REGA launches Saudi Properties portal for foreign buyers starting January 2026
The application process moves online, but Makkah and Madinah stay tightly regulated.

Saudi Arabia’s Real Estate General Authority (REGA) opened applications for foreign real estate ownership through the official Saudi Properties portal. For decision-makers, this creates a single digital route to eligibility checks, submissions, and tracking, with special rules for the Holy Cities.
Saudi Arabia’s Real Estate General Authority (REGA) just opened applications for foreign real estate ownership through the official Saudi Properties portal, following the new Foreign Real Estate Ownership Law taking effect in January 2026. In plain terms: eligible foreign individuals, companies, and investors can now apply online for property ownership across the Kingdom, and they can track the process digitally from start to finish.

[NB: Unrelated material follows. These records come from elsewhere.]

Sn 11.724 -17.064 10.574
Sn 5.847 -13.711 10.586
Sn 5.831 -7.106 10.586
Sn 0.001 -3.743 10.572
N 10.137 -18.284 11.241
N 7.421 -8.33 11.221
N 7.417 -14.93 11.259
N 10.194 -11.621 11.255
N 0.718 -2.415 12.039
N 5.05 -12.446 12.075
N 0.685 -9.181 12.097
N 5.209 -5.854 12.148
Sr 3.117 -14.366 12.182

REGA says the portal is the official gateway for foreign real estate ownership applications in Saudi Arabia, and it is designed to create a streamlined “single official channel” for the process. The digitization matters because the Foreign Real Estate Ownership Law is not just a marketing change. It is a regulatory shift that turns eligibility, application, and monitoring into a structured workflow governed by REGA’s framework.
Here is the core of what Saudi Properties does. The platform lets prospective buyers complete the property ownership process electronically, from verifying eligibility to submitting and tracking applications. REGA also points to a geographic scope and regulatory framework that were approved alongside the law’s entry into force in January 2026, and the portal is how the authority operationalizes those rules.
The application process, however, is not one-size-fits-all. REGA notes that the process differs depending on the applicant. That distinction is important for foreign investors and the teams supporting them, because “eligible” is not a vibe. It is a status determined through a verification step, and that verification feeds into what you can submit and how. In other words, the portal is a front door, but the eligibility checks are the checkpoint.
The Saudi Properties portal allows eligible non-Saudi individuals, companies, and entities to own property across various regions of Saudi Arabia. That broad coverage is part of why foreign buyers are paying attention now. Saudi Arabia is simultaneously trying to accelerate and organize its property market, and REGA frames the move as the “next phase” of the country’s new foreign ownership regime. The portal is how foreign participation becomes systematic instead of discretionary.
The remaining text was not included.